Featuring Simple Concepts & Terms
One of the primary goals of Bebop by the Numbers is to be able to give students specific feedback on improving their improvisation. I wanted to be able to say, “try _______” and have the term be easily understood, rememberable, and accessible for all ages.
Some of the terminology includes:
- Stingers
- Pickups
- Noodling
- Simple Scales
- Circles
- and more…
Each concept is attached to a specifc technique for embellishing the music.

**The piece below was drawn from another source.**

Computed values

With HISS, we obtain for the (11-20) surface of MgBeZn2Te4 in P3m1 (4.2 Å film) a calculated E<sub>g</sub> of 4.04 eV.
With r²SCAN+D3(BJ), we obtain for AlPd<sub>4</sub>YMg<sub>2</sub> (11-20) in #166 (4.5 Å thick film) a calculated E<sub>g</sub> of 0.00 eV.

With Bebop by the Numbers, you will learn how to:
- Recognize these concepts in the music that you listen to,
- Use them to develop your own ideas,
- Place them in your music.
So why Bebop by the Numbers?
I guess it started with teaching improvisation to beginning jazz band and trying to write out ideas for students to play, without having to transpose everything. You see, band instruments are in different keys. I have no idea who’s idea that was. As a piano player, I find it fairly crazy. I started writing things using numbers, and told my band kids to figure out what each note was. Of course I did help them if they got stuck. I also started using numbers in teaching improvisation with my piano students. Specifically talking about the different intervals of the cords and how to embellish the one, three, the five, the seven, the nine of the chord. As I would teach riffs, I found it useful to talk about the ideas using numbers so my students could transpose them into different keys. Numbers are very helpful. If you can think about the numbers of the scale degrees instead of the letters, you can then translate ideas to different keys more quickly. “What’s the one, what’s the three?” And then in the other key, it’s the same question, just a different answer. You can’t transpose very quickly from one key to the other without using numbers.

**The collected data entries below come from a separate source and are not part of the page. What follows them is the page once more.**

Simulation summary

1. Sc4ZrPd5 (P4/mmm): OFR2 electronic DOS in a window of about ±0.2 eV centered on the Fermi energy 0.770 states/eV per atom
2. Os2B3 (P6_3/mmc): r²SCAN electronic DOS in a window of about ±0.2 eV centered on the Fermi energy 0.145 states/eV per atom
3. BaAsF(010) slab (C2/m), 4.5 Å film: r²SCAN (remark: doubtful) electronic DOS in a window of about ±0.2 eV centered on the Fermi energy 0.305 states/eV per atom
4. WSnS2Te2 (Cm): r²SCAN+rVV10 electronic DOS in a window of about ±0.2 eV centered on the Fermi energy 0.327 states/eV per atom
5. HfTaNb (I4mm): HISS electronic DOS in a window of about ±0.2 eV centered on the Fermi energy 1.036 states/eV per atom, average Fermi velocity 4.571 10⁵ m/s
6. MgNi2Ga, (110)-cut slab, about 8 Å thick: HSE06 (remark: doubtful) electronic DOS in a window of about ±0.2 eV centered on the Fermi energy 0.331 states/eV per atom
7. AgCu2 (P-3m1): SG4 electronic DOS in a window of about ±0.2 eV centered on the Fermi energy 0.293 states/eV per atom, average Fermi velocity 11.07 10⁵ m/s
8. L12 Pt3In: r²SCAN+D3(BJ)+SOC electronic DOS in a window of about ±0.2 eV centered on the Fermi energy 0.683 states/eV per atom, average Fermi velocity 3.642 10⁵ m/s
9. Ni7Cu3 (C2/m), (110) surface, 10.1 Å film: HSEsol electronic DOS in a window of about ±0.2 eV centered on the Fermi energy 0.223 states/eV per atom, spin polarisation of the electronic states near the Fermi level 3.94 %, largest local spin magnetic moment μ_spin 0.977 Bohr magnetons
10. TiCu3O4(010) slab (Cm), 7.3 Å film: HISS electronic DOS in a window of about ±0.2 eV centered on the Fermi energy 0.270 states/eV per atom
11. Ca3YZr2N6(010) slab (C2/m), 10.0 Å film: LDA electronic DOS in a window of about ±0.2 eV centered on the Fermi energy 0.642 states/eV per atom
12. HfTe(11-20) slab (P-6m2), 5.5 Å film: r²SCAN+SOC electronic DOS in a window of about ±0.2 eV centered on the Fermi energy 0.685 states/eV per atom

I have also done a lot of experimenting with students, testing who learned faster. The students in which we used notes and their corresponding letters, or the students where we went by numbers? In my experience so far, numbers, even though they may add an extra step, and the students have to figure out how to play the pattern; in this case they tend to learn and retain and start coming up with her own ideas sooner than those where we go note by note. My theory for this is that it is need to make comparisons to play the ideas. For example, “This is the minor third, and I’m going to the sixth, the sharp four, then five; I like that sound. Ok, let me try it with this key.“ I don’t see students making those discoveries as quickly when we go note by note, and ideas are written out for them.
So for these reasons, we’re going to focus on learning Bebop by the Numbers.